● ABOUT THIS EXERCISE
Your task is to repeat exactly the lines below between the line holding "Li 6.249 3.891 15.394" and the line holding "Li 1.049 0.553 10.54", inclusive, and only those.
** Opening GIVEN ENTRIES block **
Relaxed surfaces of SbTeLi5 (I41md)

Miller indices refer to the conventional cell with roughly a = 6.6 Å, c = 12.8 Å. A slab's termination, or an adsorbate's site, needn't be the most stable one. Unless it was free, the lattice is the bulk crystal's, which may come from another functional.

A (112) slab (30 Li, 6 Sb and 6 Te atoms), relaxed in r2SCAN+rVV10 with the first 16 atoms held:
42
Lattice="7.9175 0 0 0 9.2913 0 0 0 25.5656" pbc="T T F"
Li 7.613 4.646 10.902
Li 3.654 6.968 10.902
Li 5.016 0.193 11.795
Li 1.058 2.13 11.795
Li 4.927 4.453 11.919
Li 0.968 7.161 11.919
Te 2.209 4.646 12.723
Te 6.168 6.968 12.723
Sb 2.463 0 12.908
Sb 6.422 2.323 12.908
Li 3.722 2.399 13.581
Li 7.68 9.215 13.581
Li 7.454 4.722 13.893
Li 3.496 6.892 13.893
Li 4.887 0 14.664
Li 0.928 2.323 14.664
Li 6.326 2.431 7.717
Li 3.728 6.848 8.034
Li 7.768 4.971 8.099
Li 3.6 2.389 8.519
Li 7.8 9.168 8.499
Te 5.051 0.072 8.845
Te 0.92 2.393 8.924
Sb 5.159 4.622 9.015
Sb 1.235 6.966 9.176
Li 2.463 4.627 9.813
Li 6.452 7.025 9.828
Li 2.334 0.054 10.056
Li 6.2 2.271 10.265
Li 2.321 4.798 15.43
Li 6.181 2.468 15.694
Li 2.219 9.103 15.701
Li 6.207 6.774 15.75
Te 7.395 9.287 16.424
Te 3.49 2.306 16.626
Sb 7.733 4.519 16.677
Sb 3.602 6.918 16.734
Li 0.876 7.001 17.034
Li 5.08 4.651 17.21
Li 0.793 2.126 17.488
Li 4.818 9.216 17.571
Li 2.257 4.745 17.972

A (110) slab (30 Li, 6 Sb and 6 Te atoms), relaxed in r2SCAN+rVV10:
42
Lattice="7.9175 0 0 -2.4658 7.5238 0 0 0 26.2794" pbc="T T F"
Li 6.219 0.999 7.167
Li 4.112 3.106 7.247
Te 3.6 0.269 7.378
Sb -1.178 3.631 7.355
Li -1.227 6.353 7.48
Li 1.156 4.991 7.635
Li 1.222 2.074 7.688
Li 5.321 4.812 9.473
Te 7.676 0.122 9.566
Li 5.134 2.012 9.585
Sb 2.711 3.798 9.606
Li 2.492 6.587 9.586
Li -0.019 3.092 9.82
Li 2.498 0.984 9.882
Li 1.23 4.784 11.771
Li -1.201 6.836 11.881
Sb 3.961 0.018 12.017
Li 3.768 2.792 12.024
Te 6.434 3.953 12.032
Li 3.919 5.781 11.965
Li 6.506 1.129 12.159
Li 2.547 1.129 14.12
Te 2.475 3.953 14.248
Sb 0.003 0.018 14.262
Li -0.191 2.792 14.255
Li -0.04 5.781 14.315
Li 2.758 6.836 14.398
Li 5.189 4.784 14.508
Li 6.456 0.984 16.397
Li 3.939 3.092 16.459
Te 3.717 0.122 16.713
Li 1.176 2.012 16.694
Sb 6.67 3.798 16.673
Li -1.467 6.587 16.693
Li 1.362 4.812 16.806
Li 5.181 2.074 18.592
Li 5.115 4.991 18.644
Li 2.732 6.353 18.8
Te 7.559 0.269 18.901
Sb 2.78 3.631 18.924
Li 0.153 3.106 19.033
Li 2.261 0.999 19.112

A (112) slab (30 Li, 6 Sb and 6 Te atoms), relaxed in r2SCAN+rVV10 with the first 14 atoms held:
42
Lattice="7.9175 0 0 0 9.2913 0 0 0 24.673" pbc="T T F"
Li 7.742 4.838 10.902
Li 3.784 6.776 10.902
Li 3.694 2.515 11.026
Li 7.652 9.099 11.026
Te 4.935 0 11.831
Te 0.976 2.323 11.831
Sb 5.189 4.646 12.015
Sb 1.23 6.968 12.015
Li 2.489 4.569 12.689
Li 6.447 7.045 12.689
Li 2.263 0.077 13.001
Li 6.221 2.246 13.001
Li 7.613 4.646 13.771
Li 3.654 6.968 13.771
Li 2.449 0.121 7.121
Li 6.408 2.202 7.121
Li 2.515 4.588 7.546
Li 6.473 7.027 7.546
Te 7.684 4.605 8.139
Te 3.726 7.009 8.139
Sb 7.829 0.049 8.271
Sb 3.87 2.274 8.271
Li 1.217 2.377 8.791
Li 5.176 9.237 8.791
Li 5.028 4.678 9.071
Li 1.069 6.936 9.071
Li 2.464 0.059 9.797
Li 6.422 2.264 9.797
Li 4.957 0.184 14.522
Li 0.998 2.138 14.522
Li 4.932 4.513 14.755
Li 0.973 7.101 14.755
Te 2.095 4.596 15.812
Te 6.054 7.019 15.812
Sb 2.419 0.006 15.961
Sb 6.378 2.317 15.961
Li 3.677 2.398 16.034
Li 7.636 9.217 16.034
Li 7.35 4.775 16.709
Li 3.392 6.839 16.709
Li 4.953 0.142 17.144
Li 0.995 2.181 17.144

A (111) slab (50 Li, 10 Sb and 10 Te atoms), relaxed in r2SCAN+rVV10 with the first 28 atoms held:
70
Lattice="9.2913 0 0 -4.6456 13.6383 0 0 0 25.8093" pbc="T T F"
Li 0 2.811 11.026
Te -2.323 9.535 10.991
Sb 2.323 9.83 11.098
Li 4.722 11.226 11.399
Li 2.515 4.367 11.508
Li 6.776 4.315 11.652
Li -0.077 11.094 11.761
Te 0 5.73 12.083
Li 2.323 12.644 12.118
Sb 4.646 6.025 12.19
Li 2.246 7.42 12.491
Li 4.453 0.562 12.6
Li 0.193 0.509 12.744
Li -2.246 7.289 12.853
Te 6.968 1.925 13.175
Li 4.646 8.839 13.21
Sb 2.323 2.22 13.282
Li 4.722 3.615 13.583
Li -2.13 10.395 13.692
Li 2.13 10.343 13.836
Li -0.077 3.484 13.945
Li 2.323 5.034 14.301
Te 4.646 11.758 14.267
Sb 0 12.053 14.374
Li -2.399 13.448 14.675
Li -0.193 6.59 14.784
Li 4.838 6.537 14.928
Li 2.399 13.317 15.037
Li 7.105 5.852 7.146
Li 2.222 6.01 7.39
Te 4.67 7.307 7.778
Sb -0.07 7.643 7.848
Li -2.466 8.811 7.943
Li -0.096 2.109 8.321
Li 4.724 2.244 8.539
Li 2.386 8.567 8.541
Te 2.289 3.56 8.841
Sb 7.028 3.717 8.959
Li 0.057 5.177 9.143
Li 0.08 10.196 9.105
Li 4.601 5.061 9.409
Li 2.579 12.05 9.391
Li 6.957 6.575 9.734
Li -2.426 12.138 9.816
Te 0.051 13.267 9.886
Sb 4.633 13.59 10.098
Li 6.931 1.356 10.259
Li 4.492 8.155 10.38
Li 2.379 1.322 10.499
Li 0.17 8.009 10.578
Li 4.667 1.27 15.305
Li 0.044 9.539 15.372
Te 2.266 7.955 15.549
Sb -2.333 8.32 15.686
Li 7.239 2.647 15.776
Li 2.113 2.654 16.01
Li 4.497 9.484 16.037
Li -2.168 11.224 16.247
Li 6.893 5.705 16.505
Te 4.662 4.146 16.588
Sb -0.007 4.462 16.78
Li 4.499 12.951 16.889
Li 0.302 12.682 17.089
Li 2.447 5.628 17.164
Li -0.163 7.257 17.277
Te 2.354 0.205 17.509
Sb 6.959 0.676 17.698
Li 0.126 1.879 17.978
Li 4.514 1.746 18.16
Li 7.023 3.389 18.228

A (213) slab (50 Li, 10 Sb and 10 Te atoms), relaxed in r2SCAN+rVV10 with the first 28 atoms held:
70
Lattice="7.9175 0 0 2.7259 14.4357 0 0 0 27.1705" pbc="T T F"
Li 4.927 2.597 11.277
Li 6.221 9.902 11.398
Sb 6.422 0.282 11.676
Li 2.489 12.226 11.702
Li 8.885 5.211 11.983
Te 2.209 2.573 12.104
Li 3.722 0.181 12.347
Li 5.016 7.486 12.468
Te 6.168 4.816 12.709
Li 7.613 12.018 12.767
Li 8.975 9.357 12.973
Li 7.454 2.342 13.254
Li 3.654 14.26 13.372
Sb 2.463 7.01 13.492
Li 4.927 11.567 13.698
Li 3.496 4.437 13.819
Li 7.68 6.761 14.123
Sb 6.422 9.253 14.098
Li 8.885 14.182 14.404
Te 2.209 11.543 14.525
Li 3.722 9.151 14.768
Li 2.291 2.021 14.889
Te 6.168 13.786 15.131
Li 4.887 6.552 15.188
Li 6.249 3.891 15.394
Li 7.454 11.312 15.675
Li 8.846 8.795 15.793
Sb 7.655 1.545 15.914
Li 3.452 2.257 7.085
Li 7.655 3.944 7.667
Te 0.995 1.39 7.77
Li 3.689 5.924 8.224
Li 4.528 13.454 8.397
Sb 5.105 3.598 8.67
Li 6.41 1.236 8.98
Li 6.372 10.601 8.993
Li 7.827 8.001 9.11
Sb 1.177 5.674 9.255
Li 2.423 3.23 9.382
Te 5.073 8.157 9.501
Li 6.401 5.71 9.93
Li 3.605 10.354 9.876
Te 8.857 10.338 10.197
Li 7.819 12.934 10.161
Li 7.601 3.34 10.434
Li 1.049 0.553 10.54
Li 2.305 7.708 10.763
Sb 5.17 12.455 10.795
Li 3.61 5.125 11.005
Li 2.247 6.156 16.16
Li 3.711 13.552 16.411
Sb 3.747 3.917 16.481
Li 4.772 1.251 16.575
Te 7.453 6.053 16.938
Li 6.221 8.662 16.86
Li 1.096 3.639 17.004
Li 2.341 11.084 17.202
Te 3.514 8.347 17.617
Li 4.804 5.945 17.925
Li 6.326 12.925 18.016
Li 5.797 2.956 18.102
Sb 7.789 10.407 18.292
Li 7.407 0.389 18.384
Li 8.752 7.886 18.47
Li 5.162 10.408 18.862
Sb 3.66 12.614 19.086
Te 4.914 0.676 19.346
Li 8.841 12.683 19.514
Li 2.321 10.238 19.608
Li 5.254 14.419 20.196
** Closing GIVEN ENTRIES block **
** Opening GIVEN ENTRIES block **
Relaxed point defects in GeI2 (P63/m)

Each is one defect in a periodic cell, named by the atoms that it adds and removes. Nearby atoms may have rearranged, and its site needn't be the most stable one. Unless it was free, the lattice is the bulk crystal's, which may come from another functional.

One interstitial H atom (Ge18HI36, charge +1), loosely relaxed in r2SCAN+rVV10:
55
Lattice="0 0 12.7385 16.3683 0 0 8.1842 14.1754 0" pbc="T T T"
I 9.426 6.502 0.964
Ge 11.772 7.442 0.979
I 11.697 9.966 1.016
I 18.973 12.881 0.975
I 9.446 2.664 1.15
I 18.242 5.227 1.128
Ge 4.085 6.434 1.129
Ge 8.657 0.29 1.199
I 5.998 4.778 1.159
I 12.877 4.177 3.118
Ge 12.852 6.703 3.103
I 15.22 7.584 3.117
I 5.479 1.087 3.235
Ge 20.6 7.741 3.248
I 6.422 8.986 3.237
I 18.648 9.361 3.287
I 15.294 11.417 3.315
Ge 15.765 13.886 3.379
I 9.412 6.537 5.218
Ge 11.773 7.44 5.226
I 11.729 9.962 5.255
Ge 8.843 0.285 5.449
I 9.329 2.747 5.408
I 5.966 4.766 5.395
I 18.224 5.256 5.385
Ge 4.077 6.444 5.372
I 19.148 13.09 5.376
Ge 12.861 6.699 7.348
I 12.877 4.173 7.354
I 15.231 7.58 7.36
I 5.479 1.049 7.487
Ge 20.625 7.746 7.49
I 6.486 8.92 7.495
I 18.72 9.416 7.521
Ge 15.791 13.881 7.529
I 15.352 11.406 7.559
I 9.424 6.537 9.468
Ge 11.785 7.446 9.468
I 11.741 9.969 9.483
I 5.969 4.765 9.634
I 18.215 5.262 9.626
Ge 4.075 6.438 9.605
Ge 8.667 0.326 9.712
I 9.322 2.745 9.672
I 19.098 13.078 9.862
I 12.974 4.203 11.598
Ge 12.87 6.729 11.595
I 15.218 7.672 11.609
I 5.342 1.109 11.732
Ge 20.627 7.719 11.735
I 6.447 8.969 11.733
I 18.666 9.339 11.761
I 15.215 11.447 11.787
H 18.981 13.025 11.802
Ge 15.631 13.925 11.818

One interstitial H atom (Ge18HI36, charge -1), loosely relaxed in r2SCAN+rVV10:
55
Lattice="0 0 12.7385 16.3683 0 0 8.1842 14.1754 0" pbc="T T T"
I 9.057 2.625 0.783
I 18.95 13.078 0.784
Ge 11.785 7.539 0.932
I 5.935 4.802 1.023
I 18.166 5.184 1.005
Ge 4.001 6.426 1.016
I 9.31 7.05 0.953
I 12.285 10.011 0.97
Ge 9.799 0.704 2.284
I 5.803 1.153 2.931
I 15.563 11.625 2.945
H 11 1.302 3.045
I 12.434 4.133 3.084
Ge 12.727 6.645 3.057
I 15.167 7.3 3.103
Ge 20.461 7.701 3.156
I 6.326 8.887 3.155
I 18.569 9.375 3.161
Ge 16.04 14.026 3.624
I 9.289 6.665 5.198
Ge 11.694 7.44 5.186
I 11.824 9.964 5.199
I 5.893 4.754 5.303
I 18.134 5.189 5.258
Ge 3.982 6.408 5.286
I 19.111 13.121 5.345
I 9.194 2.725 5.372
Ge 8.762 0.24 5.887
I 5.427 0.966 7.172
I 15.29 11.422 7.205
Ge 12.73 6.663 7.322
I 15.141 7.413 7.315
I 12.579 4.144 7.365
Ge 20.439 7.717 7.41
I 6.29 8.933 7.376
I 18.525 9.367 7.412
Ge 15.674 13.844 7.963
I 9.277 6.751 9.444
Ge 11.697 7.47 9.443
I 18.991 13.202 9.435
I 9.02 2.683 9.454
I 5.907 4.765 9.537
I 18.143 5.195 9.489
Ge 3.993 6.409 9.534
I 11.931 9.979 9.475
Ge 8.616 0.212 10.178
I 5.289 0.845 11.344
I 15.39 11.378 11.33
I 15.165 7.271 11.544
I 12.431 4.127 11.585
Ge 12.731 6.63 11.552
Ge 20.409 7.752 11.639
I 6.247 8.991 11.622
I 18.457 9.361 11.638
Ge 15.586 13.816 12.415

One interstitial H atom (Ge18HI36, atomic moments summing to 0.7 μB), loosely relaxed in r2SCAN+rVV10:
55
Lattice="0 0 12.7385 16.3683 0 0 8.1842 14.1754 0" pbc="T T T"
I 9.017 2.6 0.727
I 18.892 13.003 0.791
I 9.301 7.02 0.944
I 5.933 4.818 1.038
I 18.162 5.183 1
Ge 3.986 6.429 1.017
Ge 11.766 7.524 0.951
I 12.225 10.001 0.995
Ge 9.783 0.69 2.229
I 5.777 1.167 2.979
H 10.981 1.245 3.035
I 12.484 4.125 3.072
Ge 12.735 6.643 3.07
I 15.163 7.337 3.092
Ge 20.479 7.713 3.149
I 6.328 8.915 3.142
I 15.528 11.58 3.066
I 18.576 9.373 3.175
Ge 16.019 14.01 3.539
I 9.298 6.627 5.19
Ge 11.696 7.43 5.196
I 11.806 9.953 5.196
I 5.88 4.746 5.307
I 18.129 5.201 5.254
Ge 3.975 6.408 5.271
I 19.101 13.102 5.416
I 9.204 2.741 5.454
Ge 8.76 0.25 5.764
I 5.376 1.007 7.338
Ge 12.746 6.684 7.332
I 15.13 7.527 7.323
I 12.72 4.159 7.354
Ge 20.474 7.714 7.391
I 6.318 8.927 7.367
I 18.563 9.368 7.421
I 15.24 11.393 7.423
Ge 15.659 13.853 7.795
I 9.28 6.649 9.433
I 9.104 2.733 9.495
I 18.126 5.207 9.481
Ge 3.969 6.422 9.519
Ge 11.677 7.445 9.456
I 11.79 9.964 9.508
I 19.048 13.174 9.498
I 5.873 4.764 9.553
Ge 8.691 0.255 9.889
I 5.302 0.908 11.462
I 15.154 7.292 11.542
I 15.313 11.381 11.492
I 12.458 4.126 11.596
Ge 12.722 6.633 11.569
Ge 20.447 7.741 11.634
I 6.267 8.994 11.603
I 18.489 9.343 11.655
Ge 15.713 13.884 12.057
** Closing GIVEN ENTRIES block **
** Opening GIVEN ENTRIES block **
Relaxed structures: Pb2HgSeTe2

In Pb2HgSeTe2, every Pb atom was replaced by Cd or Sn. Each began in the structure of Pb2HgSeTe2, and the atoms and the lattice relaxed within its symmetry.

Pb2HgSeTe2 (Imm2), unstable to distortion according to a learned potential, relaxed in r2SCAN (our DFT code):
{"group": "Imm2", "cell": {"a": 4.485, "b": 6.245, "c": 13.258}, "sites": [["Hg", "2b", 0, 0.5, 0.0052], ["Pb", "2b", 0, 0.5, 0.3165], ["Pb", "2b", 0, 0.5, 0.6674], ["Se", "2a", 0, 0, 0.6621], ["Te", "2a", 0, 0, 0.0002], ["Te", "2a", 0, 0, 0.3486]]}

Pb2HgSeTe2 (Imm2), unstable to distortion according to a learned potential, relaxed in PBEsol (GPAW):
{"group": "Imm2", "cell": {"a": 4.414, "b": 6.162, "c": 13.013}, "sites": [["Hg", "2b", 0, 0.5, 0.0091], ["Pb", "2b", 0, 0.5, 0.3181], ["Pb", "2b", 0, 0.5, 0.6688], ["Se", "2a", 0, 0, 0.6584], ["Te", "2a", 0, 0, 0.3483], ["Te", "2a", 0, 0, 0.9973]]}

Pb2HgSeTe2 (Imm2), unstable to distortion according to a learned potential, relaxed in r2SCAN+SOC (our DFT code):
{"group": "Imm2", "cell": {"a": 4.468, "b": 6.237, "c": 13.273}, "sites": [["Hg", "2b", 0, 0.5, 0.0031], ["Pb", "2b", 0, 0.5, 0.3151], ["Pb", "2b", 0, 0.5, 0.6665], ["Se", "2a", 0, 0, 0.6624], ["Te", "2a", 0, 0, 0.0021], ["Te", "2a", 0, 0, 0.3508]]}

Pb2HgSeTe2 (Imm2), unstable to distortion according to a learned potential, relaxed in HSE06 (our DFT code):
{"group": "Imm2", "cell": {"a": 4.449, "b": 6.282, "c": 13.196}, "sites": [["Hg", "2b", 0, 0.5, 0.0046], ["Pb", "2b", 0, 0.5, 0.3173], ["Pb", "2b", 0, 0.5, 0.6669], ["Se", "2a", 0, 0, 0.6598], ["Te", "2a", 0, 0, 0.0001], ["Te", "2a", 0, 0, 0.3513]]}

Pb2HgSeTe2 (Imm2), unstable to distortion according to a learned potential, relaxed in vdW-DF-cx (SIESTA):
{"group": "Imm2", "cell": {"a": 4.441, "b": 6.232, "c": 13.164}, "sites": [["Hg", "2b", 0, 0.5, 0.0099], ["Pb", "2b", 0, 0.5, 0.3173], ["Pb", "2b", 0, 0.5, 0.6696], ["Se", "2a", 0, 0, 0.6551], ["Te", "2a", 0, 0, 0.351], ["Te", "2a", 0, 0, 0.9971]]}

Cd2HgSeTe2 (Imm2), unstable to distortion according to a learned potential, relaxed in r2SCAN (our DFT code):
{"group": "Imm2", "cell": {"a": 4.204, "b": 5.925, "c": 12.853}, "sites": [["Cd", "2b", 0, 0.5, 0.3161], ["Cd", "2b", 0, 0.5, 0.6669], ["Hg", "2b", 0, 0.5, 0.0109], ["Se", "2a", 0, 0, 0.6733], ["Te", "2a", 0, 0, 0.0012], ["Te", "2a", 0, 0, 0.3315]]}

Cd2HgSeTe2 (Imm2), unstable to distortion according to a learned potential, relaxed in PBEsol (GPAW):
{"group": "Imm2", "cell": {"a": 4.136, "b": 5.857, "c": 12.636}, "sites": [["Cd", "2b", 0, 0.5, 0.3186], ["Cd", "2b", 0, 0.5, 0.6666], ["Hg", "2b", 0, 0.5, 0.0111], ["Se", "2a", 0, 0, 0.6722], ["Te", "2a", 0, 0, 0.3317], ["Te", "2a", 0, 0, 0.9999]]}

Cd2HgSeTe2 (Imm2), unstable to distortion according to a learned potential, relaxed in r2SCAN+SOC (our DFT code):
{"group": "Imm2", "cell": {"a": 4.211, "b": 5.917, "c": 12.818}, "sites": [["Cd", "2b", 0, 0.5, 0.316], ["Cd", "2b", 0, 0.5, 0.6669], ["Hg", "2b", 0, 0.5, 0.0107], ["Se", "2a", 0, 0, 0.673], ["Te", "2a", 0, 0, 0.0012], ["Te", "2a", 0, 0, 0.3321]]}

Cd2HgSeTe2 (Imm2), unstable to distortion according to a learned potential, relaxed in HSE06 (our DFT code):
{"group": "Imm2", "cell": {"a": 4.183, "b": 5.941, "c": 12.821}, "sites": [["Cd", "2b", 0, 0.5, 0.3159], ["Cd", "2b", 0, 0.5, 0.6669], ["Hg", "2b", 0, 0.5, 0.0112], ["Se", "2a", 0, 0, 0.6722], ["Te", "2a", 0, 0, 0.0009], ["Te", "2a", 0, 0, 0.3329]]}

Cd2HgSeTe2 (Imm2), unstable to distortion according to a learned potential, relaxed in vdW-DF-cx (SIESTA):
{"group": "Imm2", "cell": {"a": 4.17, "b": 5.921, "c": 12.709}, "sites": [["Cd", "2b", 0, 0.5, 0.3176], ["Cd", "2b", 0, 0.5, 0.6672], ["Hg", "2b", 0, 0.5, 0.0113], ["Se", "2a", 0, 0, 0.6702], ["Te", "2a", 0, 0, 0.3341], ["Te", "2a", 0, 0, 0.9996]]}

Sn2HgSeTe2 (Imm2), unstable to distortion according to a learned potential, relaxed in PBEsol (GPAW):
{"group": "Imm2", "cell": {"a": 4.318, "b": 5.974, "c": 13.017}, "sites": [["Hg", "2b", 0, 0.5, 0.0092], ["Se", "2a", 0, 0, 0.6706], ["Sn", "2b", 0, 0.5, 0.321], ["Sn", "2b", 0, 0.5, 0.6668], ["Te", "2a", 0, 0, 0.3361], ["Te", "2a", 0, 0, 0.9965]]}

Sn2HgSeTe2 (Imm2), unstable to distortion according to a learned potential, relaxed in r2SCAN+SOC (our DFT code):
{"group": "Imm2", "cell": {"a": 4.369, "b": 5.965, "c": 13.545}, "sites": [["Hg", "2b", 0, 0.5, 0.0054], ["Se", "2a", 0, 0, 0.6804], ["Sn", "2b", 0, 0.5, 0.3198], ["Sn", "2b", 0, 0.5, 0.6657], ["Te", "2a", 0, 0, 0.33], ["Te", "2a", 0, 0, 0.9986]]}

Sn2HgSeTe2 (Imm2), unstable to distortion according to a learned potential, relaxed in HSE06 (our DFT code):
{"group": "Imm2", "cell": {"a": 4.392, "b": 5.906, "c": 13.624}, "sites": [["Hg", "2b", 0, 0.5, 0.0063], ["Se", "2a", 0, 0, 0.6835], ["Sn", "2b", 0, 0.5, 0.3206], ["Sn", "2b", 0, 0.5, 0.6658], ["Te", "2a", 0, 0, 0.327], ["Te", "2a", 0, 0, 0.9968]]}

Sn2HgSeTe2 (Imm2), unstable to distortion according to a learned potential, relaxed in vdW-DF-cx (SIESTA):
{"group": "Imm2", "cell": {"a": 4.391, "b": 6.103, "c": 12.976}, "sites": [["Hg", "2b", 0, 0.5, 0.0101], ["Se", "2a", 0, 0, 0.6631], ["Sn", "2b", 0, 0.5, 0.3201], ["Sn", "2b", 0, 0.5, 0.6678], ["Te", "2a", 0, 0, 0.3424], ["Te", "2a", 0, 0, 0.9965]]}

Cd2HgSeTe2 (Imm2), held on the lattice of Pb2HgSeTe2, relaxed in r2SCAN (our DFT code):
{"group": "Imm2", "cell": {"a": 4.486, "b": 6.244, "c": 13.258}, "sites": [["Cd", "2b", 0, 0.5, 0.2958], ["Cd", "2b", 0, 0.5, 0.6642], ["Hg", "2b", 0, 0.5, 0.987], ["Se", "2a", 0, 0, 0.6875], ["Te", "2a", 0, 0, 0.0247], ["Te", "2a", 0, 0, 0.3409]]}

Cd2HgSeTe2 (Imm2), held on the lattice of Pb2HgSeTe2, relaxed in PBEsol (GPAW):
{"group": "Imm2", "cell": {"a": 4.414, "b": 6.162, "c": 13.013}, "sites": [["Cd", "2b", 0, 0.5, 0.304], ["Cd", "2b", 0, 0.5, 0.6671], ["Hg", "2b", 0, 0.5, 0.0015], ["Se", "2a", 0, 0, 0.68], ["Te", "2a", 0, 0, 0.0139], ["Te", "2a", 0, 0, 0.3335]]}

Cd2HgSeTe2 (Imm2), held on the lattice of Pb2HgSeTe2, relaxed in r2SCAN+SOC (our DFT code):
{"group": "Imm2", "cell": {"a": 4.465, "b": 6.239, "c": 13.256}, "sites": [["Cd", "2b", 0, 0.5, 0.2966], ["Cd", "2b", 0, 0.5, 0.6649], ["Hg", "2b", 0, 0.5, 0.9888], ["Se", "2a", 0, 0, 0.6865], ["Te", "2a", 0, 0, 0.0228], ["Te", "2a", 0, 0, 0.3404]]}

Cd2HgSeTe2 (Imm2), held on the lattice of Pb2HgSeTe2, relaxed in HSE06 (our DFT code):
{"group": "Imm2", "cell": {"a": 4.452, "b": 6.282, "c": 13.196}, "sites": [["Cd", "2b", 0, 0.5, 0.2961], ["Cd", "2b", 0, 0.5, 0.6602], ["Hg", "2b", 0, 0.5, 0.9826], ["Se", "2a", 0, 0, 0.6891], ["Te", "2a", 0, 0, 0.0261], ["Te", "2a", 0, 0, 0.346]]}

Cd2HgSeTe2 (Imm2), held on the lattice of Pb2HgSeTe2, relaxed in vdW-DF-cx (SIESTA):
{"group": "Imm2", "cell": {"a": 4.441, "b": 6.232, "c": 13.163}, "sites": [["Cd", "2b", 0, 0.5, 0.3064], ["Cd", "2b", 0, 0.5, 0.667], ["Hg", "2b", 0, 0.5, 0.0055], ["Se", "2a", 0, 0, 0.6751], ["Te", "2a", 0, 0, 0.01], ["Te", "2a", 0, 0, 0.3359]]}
** Closing GIVEN ENTRIES block **
● TASK SOLUTION
Li 6.249 3.891 15.394
Li 7.454 11.312 15.675
Li 8.846 8.795 15.793
Sb 7.655 1.545 15.914
Li 3.452 2.257 7.085
Li 7.655 3.944 7.667
Te 0.995 1.39 7.77
Li 3.689 5.924 8.224
Li 4.528 13.454 8.397
Sb 5.105 3.598 8.67
Li 6.41 1.236 8.98
Li 6.372 10.601 8.993
Li 7.827 8.001 9.11
Sb 1.177 5.674 9.255
Li 2.423 3.23 9.382
Te 5.073 8.157 9.501
Li 6.401 5.71 9.93
Li 3.605 10.354 9.876
Te 8.857 10.338 10.197
Li 7.819 12.934 10.161
Li 7.601 3.34 10.434
Li 1.049 0.553 10.54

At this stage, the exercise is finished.